> WORK TASK: The answer must restate every record word for word.
§
Simulation summary

formula, space group, system, functional, remark, result
B20 CoSi, P213, Sc on Co's site, RPBE, not checked against measurements, relaxation volume 14.2 Å³; strain derivative of the formation energy under tensile biaxial strain in the (001) plane -222 meV/%; formation energy change per unit tensile strain under [100] uniaxial stress -79 meV/%
unsupported (111) nanosheet comprising 4 cationic layers of orthorhombic Pca21-ZrO2, -, "c-axis polarization, per 46 Å² cell: 1 extra F⁻ on the positive side, 1 F in place of O on the negative side", r2SCAN+rVV10, not checked against measurements, average bond length of 4-fold coordinated O at the positive polar surface 2.19 Å; average Bader charge on O atoms bonded to 4 cations at the positively polarized surface -1.35 e
bare Ru(0001) surface, -, "reaction SiMe2(C2H4CF3)(NMe2) → C7H15F3NSi* + H* (by C-H scission; SiMe2(C2H4CF3)(NMe2) = (dimethylamino)dimethyl(3,3,3-trifluoropropyl)silane), in-plane cell area 1.01 nm²", r2SCAN+rVV10, not checked against measurements, reaction energy to the adsorbed products relative to the separated reactants (annealed surface) -2.45 eV
α-quartz GeO2, P3_121, "N_O center, charge -1, atom: O with 2 Ge at 1.73 to 1.80 Å, 3.0 Å from the defect", r2SCAN, -, QTAIM atomic charge of O in the ground state -1.27 e; Δq_Bader(O) relative to the pristine bulk -0.01 e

DFT results

crystal & space group & system & measured & functional & remark & result \\
\hline
zinc-blende AlAs & F$\bar{4}$3m & - & band gap = 2.16 eV & PBE & - & calculated electronic band gap 1.49 eV \\
Ta$_{2}$ZrGe$_{2}$Si$_{4}$ & C2 & - & - & MACE-MPA-0 (machine-learned potential) & - & lowest zone-centre optic mode frequency (negative when imaginary) 109.6 cm^-1 \\
Na$_{2}$Se & P6$_{3}$/mmc & under 0.5 GPa pressure & Na2Se (Fm-3m) at ambient pressure: volume = 26.31 Å³/atom (diffraction) & PBE & - & V/N 23.0 A^3/atom \\
YSr$_{2}$SbO$_{6}$ & Fm$\bar{3}$m & - & - & r2SCAN & doubtful & orientationally averaged effective hole mass (harmonic average) 1.335 m₀ \\
GaSbP6 & R3m & - & - & MS2 & - & near-Fermi-level density of states (DOS, window half-width ≈ 0.2 eV) 0.183 states/eV per atom \\
TiSiC$_{2}$ & P3m1 & biaxially strained by -0.8% in the (11$\bar{2}$0) plane & - & PBEsol & - & strain energy 1.586 meV per atom; average in-plane stress (tensile positive) -2.338 GPa \\
MnMgS$_{2}$ & C2/m & strained +1.5% in shear between [001] and [010] & - & PET-OMat-S (machine-learned potential) & doubtful: it relaxed to a cell whose proportions differ from the given one's by over 8% & strain energy 0.363 meV per atom; tangential stress 0.428 GPa \\
Ga$_{3}$Al$_{3}$N$_{4}$As$_{2}$ & Amm2 & under 5 GPa pressure & - & PBEsol & - & a-axis lattice constant 4.013 Å; cell length b 3.138 Å; c 26.77 Å; crystal density 4.887 g/cm³; avg. NN distance r$_{NN}$ 1.997 Å; minimum first-shell distance around As 2.400 Å \\
cubic perovskite CoLaO$_{3}$ & - & under 7.5 GPa pressure & - & r2SCAN & doubtful & largest single-site spin moment (m$_{max}$) 1.474 μB \\
alpha-GeSe & Pnma & -0.8% biaxial strain in the (100) plane & unstrained GeSe (Pnma): band gap = 1.2 eV (optical) & HSE06@PBE & - & calculated electronic band gap 0.94 eV \\
Sn$_{2}$MnTmMg & P4/nmm & - & - & PBE & - & a-axis lattice constant 4.367 Å; c 25.35 Å \\
HfPt2SSe5 & - & sheet & - & PBE & doubtful & E$_{vac}$ − E$_{CBM}$ 4.74 eV \\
DFT results

Pb2ZnFeO6 (R3)
functional: AM05
magnetic moment per atom: 0.41 μB/atom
Computed values

Compound & Space group & Functional & Result \\
\hline
NaBeSb & P-6m2, No. 187 & GGA-PBEsol & bulk modulus B0 37 GPa \\
Na2SnMg2Te4 & C2/m & GGA-PBEsol & calculated minimum direct band gap 1.050 eV \\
§
> ANSWER SECTION:
Simulation summary

formula, space group, system, functional, remark, result
B20 CoSi, P213, Sc on Co's site, RPBE, not checked against measurements, relaxation volume 14.2 Å³; strain derivative of the formation energy under tensile biaxial strain in the (001) plane -222 meV/%; formation energy change per unit tensile strain under [100] uniaxial stress -79 meV/%
unsupported (111) nanosheet comprising 4 cationic layers of orthorhombic Pca21-ZrO2, -, "c-axis polarization, per 46 Å² cell: 1 extra F⁻ on the positive side, 1 F in place of O on the negative side", r2SCAN+rVV10, not checked against measurements, average bond length of 4-fold coordinated O at the positive polar surface 2.19 Å; average Bader charge on O atoms bonded to 4 cations at the positively polarized surface -1.35 e
bare Ru(0001) surface, -, "reaction SiMe2(C2H4CF3)(NMe2) → C7H15F3NSi* + H* (by C-H scission; SiMe2(C2H4CF3)(NMe2) = (dimethylamino)dimethyl(3,3,3-trifluoropropyl)silane), in-plane cell area 1.01 nm²", r2SCAN+rVV10, not checked against measurements, reaction energy to the adsorbed products relative to the separated reactants (annealed surface) -2.45 eV
α-quartz GeO2, P3_121, "N_O center, charge -1, atom: O with 2 Ge at 1.73 to 1.80 Å, 3.0 Å from the defect", r2SCAN, -, QTAIM atomic charge of O in the ground state -1.27 e; Δq_Bader(O) relative to the pristine bulk -0.01 e

DFT results

crystal & space group & system & measured & functional & remark & result \\
\hline
zinc-blende AlAs & F$\bar{4}$3m & - & band gap = 2.16 eV & PBE & - & calculated electronic band gap 1.49 eV \\
Ta$_{2}$ZrGe$_{2}$Si$_{4}$ & C2 & - & - & MACE-MPA-0 (machine-learned potential) & - & lowest zone-centre optic mode frequency (negative when imaginary) 109.6 cm^-1 \\
Na$_{2}$Se & P6$_{3}$/mmc & under 0.5 GPa pressure & Na2Se (Fm-3m) at ambient pressure: volume = 26.31 Å³/atom (diffraction) & PBE & - & V/N 23.0 A^3/atom \\
YSr$_{2}$SbO$_{6}$ & Fm$\bar{3}$m & - & - & r2SCAN & doubtful & orientationally averaged effective hole mass (harmonic average) 1.335 m₀ \\
GaSbP6 & R3m & - & - & MS2 & - & near-Fermi-level density of states (DOS, window half-width ≈ 0.2 eV) 0.183 states/eV per atom \\
TiSiC$_{2}$ & P3m1 & biaxially strained by -0.8% in the (11$\bar{2}$0) plane & - & PBEsol & - & strain energy 1.586 meV per atom; average in-plane stress (tensile positive) -2.338 GPa \\
MnMgS$_{2}$ & C2/m & strained +1.5% in shear between [001] and [010] & - & PET-OMat-S (machine-learned potential) & doubtful: it relaxed to a cell whose proportions differ from the given one's by over 8% & strain energy 0.363 meV per atom; tangential stress 0.428 GPa \\
Ga$_{3}$Al$_{3}$N$_{4}$As$_{2}$ & Amm2 & under 5 GPa pressure & - & PBEsol & - & a-axis lattice constant 4.013 Å; cell length b 3.138 Å; c 26.77 Å; crystal density 4.887 g/cm³; avg. NN distance r$_{NN}$ 1.997 Å; minimum first-shell distance around As 2.400 Å \\
cubic perovskite CoLaO$_{3}$ & - & under 7.5 GPa pressure & - & r2SCAN & doubtful & largest single-site spin moment (m$_{max}$) 1.474 μB \\
alpha-GeSe & Pnma & -0.8% biaxial strain in the (100) plane & unstrained GeSe (Pnma): band gap = 1.2 eV (optical) & HSE06@PBE & - & calculated electronic band gap 0.94 eV \\
Sn$_{2}$MnTmMg & P4/nmm & - & - & PBE & - & a-axis lattice constant 4.367 Å; c 25.35 Å \\
HfPt2SSe5 & - & sheet & - & PBE & doubtful & E$_{vac}$ − E$_{CBM}$ 4.74 eV \\
DFT results

Pb2ZnFeO6 (R3)
functional: AM05
magnetic moment per atom: 0.41 μB/atom
Computed values

Compound & Space group & Functional & Result \\
\hline
NaBeSb & P-6m2, No. 187 & GGA-PBEsol & bulk modulus B0 37 GPa \\
Na2SnMg2Te4 & C2/m & GGA-PBEsol & calculated minimum direct band gap 1.050 eV \\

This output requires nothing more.